Growth and properties of semi-insulating epitaxial GaAs

Abstract

We have found that in order to grow liquid-phase epitaxial (LPE) semi-insulating gallium–arsenide layers, chromium must be used to form deep energy levels, and the shallow donors and acceptors must be self-compensated. The shallow and deep levels appear to be dependent on impurities that arise from chemical reactions between the growth system components. The reactions can be controlled by systematic bakeouts of the arsenic-saturated gallium melt before each growth. This effect has been dramatically demonstrated in layers grown from melts baked out in the temperature range from 600 ° to 850 °C. For example, layers grown from melts baked out below and above ∠775 °C in a fused quartz–graphite–hydrogen growth system change from an n- to p-type, respectively.

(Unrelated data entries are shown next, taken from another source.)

Simulation summary

Task: estimate the B3LYP-D4/C-PCM result for the transition state in the aqueous cleavage of the Al-N bond of Al(OH)2(H2O)-NHAl(OH)2(H2O) (a cluster model of AlN) by OH⁻ (3 further explicit waters, etchant at 1 mol/L, hydrolysis; at this point: Al-N breaks).
Answer: interatomic distance r(Al-N) for the bond to the departing group 2.892 Å and absolute value of the imaginary frequency 131 cm⁻¹

Task: estimate the HSE06 ΔSCF result for an added O atom (bonded to 1 H at 0.97 Å, 1 Ga at 1.93 Å and 1 In at 2.45 Å; 2.9 Å into the In0.5Ga0.5As from the interface) at O on As's site with added H (charge +2; 3.0 Å into the In0.5Ga0.5As from the interface) in a stack of Al2O3-covered, arsenic-terminated In0.5Ga0.5As(001) (remark: atoms' shifts narrowly missed their lab check; one small model of the interface; the alloy is an ordered stand-in; includes this model's interface dipole).
Answer: ΔEB(O 1s) referenced to the average line position inside the a-Al2O3 layer without the defect -0.41 eV

Task: estimate the DD-RSH-CAM result for H on N's site in YAl3N4 [Cm] (an ordered alloy, on the 2a site with 2 Al + 2 Y neighbours at a mean 1.99 Å).
Answer: (+/2+) double donor level above the valence band 2.46 eV, (+/2+) double donor level below the conduction band 1.81 eV, (0/+) donor level above the valence band 2.86 eV and (0/+) donor level below the conduction band 1.41 eV

Task: estimate the r2SCAN meta-GGA result for the H_i–V_O center in wurtzite ZnO [P63mc] (charge state +1) (remark: such values missed their lab check, which had only other elements; the H fills the vacancy).
Answer: initial-state contribution to the Zn 2p XPS binding-energy shift from the pristine crystal, averaged over 3 atoms 1.9 Å from the defect centre 1.31 eV, defect-induced change in the 2p binding energy of one zinc atom 2.4 Å from the center of the defect (initial-state model, relative to the perfect crystal) 1.35 eV and defect-induced change in the 2p binding energy of one zinc atom 3.2 Å from the center of the defect (initial-state model, relative to the perfect crystal) 0.38 eV

Task: estimate the HSE06 ΔSCF on r²SCAN+rVV10 geometries result for a C atom (in C4H10Al; bonded to 3 H and C; one of 2 alike) of reacted AlEt3 (split into C4H10Al (on O) and C2H5 (on Si)) on dehydrated a-SiO2 (strained, exposed Si sites, 1.4 free OH nm⁻²) (adsorbed at an areal density of 0.69/nm²) (remark: its lab check passed, but had no case like this; one small patch, and a learned potential made the glass; the surface is metastable, as it has a lower form; other products may be lower).
Answer: C 1s binding energy (referenced to the vacuum level of the adsorbate-free surface, calibrated to one measured line) 290.11 eV

Q: What does r²SCAN ΔSCF on HSE06 geometries give for an N atom (bonded to 2 Si at 1.62 to 1.65 Å with an angle of 140°; 3.2 Å from the defect's centre; 2.5 Å into the amorphous Si3N4 from the interface) at a Si dangling bond (backed by two N and one O) (charge -1; 0.2 Å into the amorphous Si3N4 from the interface) in a stack of SiO2 on the Si3N4 substrate (remark: atoms' shifts narrowly missed their lab check; one small model of the interface)?
A: The ΔEB(N 1s) referenced to the average line position inside the a-Si3N4 layer without the defect is -2.31 eV.

Task: estimate the PBEsol on r²SCAN+rVV10 geometries result for an unsupported 6-cation-layer ZrO2 (001) slab cleaved from the tetragonal P42/nmc phase (each surface loses 1 O per 26 Å² cell and gains 2 F per O lost, hkl referred to a 3.6 × 3.6 × 5.2 Å cell) (remark: not checked against measurements).
Answer: bulk energy difference ΔE, parent phase minus monoclinic (P21/c) phase 78.7 meV per cation

Task: estimate the HSE06-D3(BJ)//r²SCAN+rVV10 result for the etch step (*GeH)(*Si)2SiH + HF(g) → (*Si)2SiHF + *GeH2 (HF breaking the Si-Ge dimer bond) on H-covered Si0.5Ge0.5(100) surface (2×1, 1 H on each dimer atom) (1.22 nm² surface cell, reaction at Si breaking its 2.46 Å bond, initial-state bond distances 1.49 Å (H), 2.35 Å (Si), 2.36 Å (Si) and 2.46 Å (Ge)) (remark: not checked against measurements; one random arrangement of the alloy).
Answer: reactant adsorption energy (negative if bound) -0.15 eV and reaction energy from separated reactants to product -1.02 eV

Q: What does r²SCAN+rVV10 give for one Kr atom in PSG with a 1:8 P:Si atomic ratio (modeled as Si32P4O74) (at the bottleneck of one simulation cell, centered 2.84 Å from the nearest atom of the unperturbed glass, shortest guest–host contact Kr···O 3.00 Å) (remark: the glass is a bond-switching model; bonds of the glass change; the gas only turns or shifts at the saddle; counted from a lower form of the glass)?
A: The site-to-site jump distance across the barrier is 0.1 Å, the maximum host-atom displacement between the endpoints of the migration step is 2.4 Å, the diffusion barrier of that individual hop from its less stable site, with coarser settings is 0.81 eV and the single-hop migration barrier from the deeper site (coarser settings) is 1.06 eV.

Q: What does RPBE on rescaled rev-vdW-DF2 geometries give for a single Ru dopant replacing a host atom 1.2 Å under the Rh(110) surface (remark: the same calculation in rev-vdW-DF2 missed its lab check on pure metals)?
A: The substitutional formation energy E_form (Ru supplied by solid ruthenium, Rh removed to solid rhodium) is 0.04 eV and the segregation energy relative to the equivalent site 5.2 Å below the surface (negative if this site is favored) is 0.00 eV.

Q: What does r2SCAN meta-GGA give for an O atom (bonded to 2 Ga and 2 Zn; 2.67 Å from the defect) at an O vacancy holding one H (charge +1; as H on metal; the missing O was bonded to 3 Ga and 1 Zn; nearest metals Ga at 1.8 Å, Ga at 2.2 Å, Ga at 2.3 Å, Zn at 2.3 Å and Ga at 2.9 Å) in amorphous In-Ga-Zn oxide (In:Ga:Zn = 1:3:2) (remark: such values missed their lab check; a learned potential made the glass)?
A: The ¹⁷O quadrupolar coupling constant C_Q is 2.78 MHz and the ηQ is 0.69.

Task: estimate the HSE06 + transition-state theory with r²SCAN prefactors result for H interstitial in amorphous In-Ga-O (In:Ga = 1:2) (site-averaged value) (remark: a learned potential made the glass; not checked against measurements; in r2SCAN it would probably ionise first at some sites; a larger cell would probably lower r2SCAN's barrier at most sites).
Answer: lg(k/s⁻¹) at 100 °C of the lowest-barrier reaction turning metal-bound H into hydroxyl, q = -1 -3.0, lg(k/s⁻¹) at 250 °C of the lowest-barrier reaction turning metal-bound H into hydroxyl, q = -1 1.7 and lg(k/s⁻¹) at 400 °C of the lowest-barrier reaction turning metal-bound H into hydroxyl, q = -1 4.3

Task: estimate the RPBE + Boltzmann transport with electron-phonon scattering result for BaSn [Cmcm] (unit cell chosen so that c < a < b) (remark: the same calculation in r2SCAN missed its lab check on Hall coefficients for a constant mean free path; so anisotropic that a polycrystal's value can lie far from the mean; the functionals disagree on the Hall coefficient's sign).
Answer: low-field Hall coefficient R0 for H ∥ a at T = 295 K -19.9 ×10⁻¹⁰ m³/C, low-field ordinary Hall constant at 295 K for a field applied along the b direction (positive if hole-like) 14.4 ×10⁻¹⁰ m³/C, low-field ordinary RH (295 K, H ∥ c) -36.9 ×10⁻¹⁰ m³/C, ordinary Hall coefficient R0 in the weak-field limit at 295 K, averaged over directions (negative for electron-like carriers) -14.1 ×10⁻¹⁰ m³/C and phonon-limited Hall mobility at 295 K from direction-averaged transport coefficients 23 cm²/Vs

Q: What does HSE06 + a hydrogenic model with r²SCAN's band mass give for the point defect P_Se in orthorhombic GeSe (remark: not checked against measurements)?
A: The (-/0) acceptor level above the valence band is 0.04 eV and the (-/0) acceptor level below the conduction band is 1.32 eV.

Task: estimate the r²SCAN+rVV10 result for a free-standing (111) film of 5 cation layers cut from monoclinic (P21/c) Hf0.5Zr0.5O2 (Hf and Zr in alternate planes, with 3 HCl taken up on each face per 49 Å² cell) (remark: not checked against measurements; sensitive to the arrangement of H).
Answer: mean bond length of Cl bound to 1 cation (at the face with the higher vacuum level) 2.47 Å, mean Bader charge of Cl bound to 1 cation (at the face with the higher vacuum level) -0.66 e, avg. O bond length (O CN = 3, higher-E_vac side) 2.09 Å, mean net atomic charge from Bader analysis for oxygen bonded to 3 cations at the surface with the higher vacuum energy level -1.30 e, avg. O bond length (O CN = 4, higher-E_vac side) 2.20 Å and mean net atomic charge from Bader analysis for oxygen bonded to 4 cations at the surface with the higher vacuum energy level -1.35 e

Task: estimate the scalar-relativistic MP2 result for the magnesium–zirconium neutral-atom pair in isolation (state: lowest found, energy reference: free atoms) (remark: not checked against measurements).
Answer: pair interaction energy at an interatomic distance of 0.25 Å 5613.1 eV, pair interaction energy at an interatomic distance of 0.3 Å 3655.5 eV, pair interaction energy at an interatomic distance of 0.35 Å 2501.8 eV, pair interaction energy at an interatomic distance of 0.4 Å 1790.1 eV, pair interaction energy at an interatomic distance of 0.45 Å 1322.9 eV and pair interaction energy at an interatomic distance of 0.5 Å 987.4 eV

Task: estimate the B2GP-PLYP-D3(BJ)//ωB97X-D3(BJ) result for F⁺ fragment ion production via e⁻ + CH2FCF3 → CF3CH2 + F⁺ + 2e⁻ in the gas phase (parent molecule: 1,1,1,2-tetrafluoroethane) (remark: this method's mean absolute error is over its lab check's limit).
Answer: thermochemical reaction threshold ΔE(0 K) 21.97 eV

Q: What does r²SCAN+rVV10 give for one Xe atom in amorphous C96H54 (a-C:H, [H] = 36 at.%) (diffusion bottleneck of a single cell, 15-atom C ring, center 0.39 Å from the nearest atom of the guest-free host, shortest contact d(Xe–C) = 2.04 Å) (remark: the glass is a bond-switching model; the gas is partly an ion, which semilocal DFT favours)?
A: The site-to-site jump distance across the barrier is 7.2 Å, the maximum host-atom displacement between the endpoints of the migration step is 3.4 Å, the diffusion barrier of that individual hop from its less stable site, with coarser settings is 6.68 eV and the single-hop migration barrier from the deeper site (coarser settings) is 7.16 eV.

Q: What does HSE06 (partly with r²SCAN force constants) + T-matrix and Boltzmann transport give for Fe on Ga's site in beta-Ga2O3 [C2/m] (octahedral Ga site, neutral, 5 unpaired electrons, 1e20 defects/cm³, axes b < c < a) (remark: the same calculation in r2SCAN missed its lab check; leaves out scattering by the defect's spin or reorientation; the change in the bonds probably reaches beyond the atoms calculated)?
A: The κL along a at 300 K is 12.2 W/m-K, the lattice thermal conductivity along the b axis at 300 K is 19.8 W/m-K and the phonon thermal conductivity normal to the (001) plane at 300 K is 16.4 W/m-K.

Task: estimate the transition-state theory on r²SCAN+rVV10 result for the reaction Mo(NMe2)4 → C8H23MoN4* + H* (by C-H scission, on the surface's metal atoms; Mo(NMe2)4 = tetrakis(dimethylamido)molybdenum) at a full inhibitor layer of butanethiol (bound by BuSH → C4H9S* + ½ H2; 5.6 per nm²) on TiN(100) (clean surface) (1.78 nm² supercell, gas pressure 10 Pa) (remark: not checked against measurements; from a constrained structure, not a true saddle; its electronic state is in doubt; the reference layer relaxed to a lower form; with estimated vibrations).
Answer: Arrhenius activation energy Ea with the adsorbed state as initial state, T = 250 °C 6.12 eV, log10 of the prefactor of the reaction from the adsorbed state in s⁻¹ at 250 °C 8.0, log10 k_fwd (k_fwd in s⁻¹, adsorbed reactant) at 250 °C -50.9 and log10 of the reactive sticking coefficient at 250 °C -65.0

Q: What does r²SCAN-D4//ωB97X-D3(BJ) give for the gas-phase dissociative ionization e⁻ + iPr-fmd → (CH3)2CHNCH⁺ + NiPr + 2 e⁻ (parent molecule: the neutral radical of the N,N'-diisopropylformamidinato ligand) (remark: not checked against measurements)?
A: The thermochemical reaction threshold ΔE(0 K) is 9.77 eV.

Q: What does rev-vdW-DF2//r²SCAN+rVV10 give for an inhibitor layer of butanal (bound by butanal → C4H7O* + ½ H2) on clean Pt(111) (supercell area of 1.67 nm²) (remark: r2SCAN+rVV10 missed its lab check on layers' densities and losses)?
A: The number of molecules per unit area at saturation (until sites run out or further molecules gain over 0.9 eV less than the first) is 5.4 molecules per nm².

Task: estimate the ωB97X-D3(BJ) result for gaseous GeH2F2 (name: difluorogermane).
Answer: Hirshfeld charge q(Ge) 0.54 e, Hirshfeld charge per H atom -0.03 e and Hirshfeld charge per F atom -0.24 e

Task: estimate the r²SCAN+rVV10//rev-vdW-DF2 result for the surface reaction CH3C(CH3)N* + O* ⟶ CH3C(CH2)N* + OH* on the Mo(111) slab (remark: not checked against measurements).
Answer: reaction energy relative to isolated adsorbed species, without coadsorbate interactions 0.01 eV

The bakeout transition temperature is essentially independent of the growth temperature and the Cr concentration. The resistivity in layers grown from undoped melts increases smoothly through the transition range. However, the resistivity reaches a peak of ∠300 Ω-cm in layers grown from Cr-doped melts baked out at the transition temperature. Electrical and mass spectrographic measurements on layers grown from undoped and Cr-doped melts indicate that electrical and chemical compensation occurs between impurities in the melt and in the layer. Photoluminescence measurements at 77 °K show 1.3 and 0.8 eV emission bands for n- and p-type layers grown from Cr-doped melts, respectively. In the high-resistivity layers, many unidentified deep levels are observed from 0.6 to 1.2 eV that parallel levels found in a Cr-doped, semi-insulating GaAs substrate.